Money Order vs Bank Draft: Key Differences, Fees & When to Use
A Money Order is a prepaid paper voucher you buy at post offices or stores; a Bank Draft is a cheque drawn by your bank, paid from its own funds—both guarantee the recipient gets paid, but the issuer and risk differ.
People swap the names because both feel “as good as cash” and are used when personal cheques look sketchy—yet one comes from a corner shop, the other from a marble lobby, and that shapes trust.
Key Differences
Money Orders max out around $1,000, cost $1–$5, and need no bank account. Bank Drafts have no upper limit, cost $7–$15, require an account, and carry the bank’s credit instead of the buyer’s cash.

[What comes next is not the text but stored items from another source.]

Relaxed structures: InAlSb2

A uniaxial stress strained InAlSb2 along [010]. Positive strain is tensile. Indices refer to the conventional cell of the ordered crystal (Cm). On the cubic axes of the simpler crystal in which Al and In aren't told apart, [010] is of the type <110>. The atoms and the rest of the lattice relaxed, so that the only stress is the imposed one.

InAlSb2 (Cm), unstable to distortion according to a learned potential, relaxed in PBEsol (VASP):
{"group": "Cm", "cell": {"a": 22.136, "b": 4.087, "c": 7.078, "beta": 108.49}, "sites": [["Al", "2a", 0.0059, 0.5, 0.5038], ["Al", "2a", 0.1633, 0.5, 0.3298], ["Al", "2a", 0.4961, 0.5, 0.9975], ["In", "2a", 0.1647, 0, 0.8317], ["In", "2a", 0.3298, 0.5, 0.1659], ["In", "2a", 0.3402, 0, 0.6705], ["Sb", "2a", 0.0769, 0.5, 0.9263], ["Sb", "2a", 0.0808, 0, 0.4002], ["Sb", "2a", 0.2419, 0, 0.261], ["Sb", "2a", 0.2473, 0.5, 0.7275], ["Sb", "2a", 0.4245, 0, 0.1005], ["Sb", "2a", 0.4287, 0.5, 0.5853]]}

InAlSb2 (Cm), -1% uniaxial strain along [010], relaxed in PBEsol (VASP):
{"group": "Cm", "cell": {"a": 22.23, "b": 4.048, "c": 7.099, "beta": 108.45}, "sites": [["Al", "2a", 0.0059, 0.5, 0.5083], ["Al", "2a", 0.1632, 0.5, 0.9965], ["Al", "2a", 0.4961, 0.5, 0.9951], ["In", "2a", 0.1646, 0, 0.4971], ["In", "2a", 0.3298, 0.5, 0.494], ["In", "2a", 0.3403, 0, 0.0099], ["Sb", "2a", 0.0767, 0.5, 0.2269], ["Sb", "2a", 0.0809, 0, 0.7612], ["Sb", "2a", 0.2418, 0, 0.2226], ["Sb", "2a", 0.2473, 0.5, 0.7674], ["Sb", "2a", 0.4246, 0, 0.7487], ["Sb", "2a", 0.4287, 0.5, 0.2722]]}

InAlSb2 (Cm), +1% uniaxial strain along [010], relaxed in PBEsol (VASP):
{"group": "Cm", "cell": {"a": 21.983, "b": 4.13, "c": 7.057, "beta": 108.21}, "sites": [["Al", "2a", 0.006, 0.5, 0.5038], ["Al", "2a", 0.1634, 0.5, 0.3296], ["Al", "2a", 0.4959, 0.5, 0.9981], ["In", "2a", 0.1647, 0, 0.8314], ["In", "2a", 0.3298, 0.5, 0.1664], ["In", "2a", 0.3402, 0, 0.6703], ["Sb", "2a", 0.0768, 0.5, 0.9259], ["Sb", "2a", 0.0809, 0, 0.3995], ["Sb", "2a", 0.2419, 0, 0.261], ["Sb", "2a", 0.2473, 0.5, 0.7279], ["Sb", "2a", 0.4243, 0, 0.1008], ["Sb", "2a", 0.4288, 0.5, 0.5854]]}

InAlSb2 (Cm), +2% uniaxial strain along [010], relaxed in PBEsol (VASP):
{"group": "Cm", "cell": {"a": 21.77, "b": 4.171, "c": 7.054, "beta": 108.03}, "sites": [["Al", "2a", 0.006, 0.5, 0.5042], ["Al", "2a", 0.1632, 0.5, 0.3293], ["Al", "2a", 0.4959, 0.5, 0.9983], ["In", "2a", 0.1647, 0, 0.8315], ["In", "2a", 0.33, 0.5, 0.166], ["In", "2a", 0.3401, 0, 0.6704], ["Sb", "2a", 0.0768, 0.5, 0.9259], ["Sb", "2a", 0.0809, 0, 0.4], ["Sb", "2a", 0.2419, 0, 0.2606], ["Sb", "2a", 0.2472, 0.5, 0.7279], ["Sb", "2a", 0.4245, 0, 0.1006], ["Sb", "2a", 0.4288, 0.5, 0.5854]]}

InAlSb2 (Cm), +2% uniaxial strain along [010], other dimensions held, relaxed in PBEsol (VASP):
{"group": "Cm", "cell": {"a": 22.12, "b": 4.171, "c": 7.079, "beta": 108.48}, "sites": [["Al", "2a", 0.0059, 0.5, 0.5032], ["Al", "2a", 0.1634, 0.5, 0.3293], ["Al", "2a", 0.4959, 0.5, 0.999], ["In", "2a", 0.1649, 0, 0.8312], ["In", "2a", 0.3298, 0.5, 0.1671], ["In", "2a", 0.3402, 0, 0.6698], ["Sb", "2a", 0.0767, 0.5, 0.9256], ["Sb", "2a", 0.0809, 0, 0.3997], ["Sb", "2a", 0.2415, 0, 0.2613], ["Sb", "2a", 0.2473, 0.5, 0.728], ["Sb", "2a", 0.4245, 0, 0.1], ["Sb", "2a", 0.4293, 0.5, 0.5859]]}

Which One Should You Choose?
Rent deposit or small gift? Grab a Money Order—fast, cheap, no bank visit. Buying a used car or putting a down-payment on a condo? A Bank Draft screams “serious buyer” and won’t bounce.
Examples and Daily Life
Paying a landlord who insists on “guaranteed funds”? Slip a Money Order under the door. Sending your kid’s tuition abroad? The bursar’s office asks for a Bank Draft in Canadian dollars—your bank prints it, kid stays enrolled.
Can either be canceled?
Money Orders can be refunded if lost and unused; Bank Drafts can be canceled only with the bank’s help and may take weeks.
Are they traceable?
Yes—both carry serial numbers. Money Orders use purchase receipts; Bank Drafts appear on your bank statement.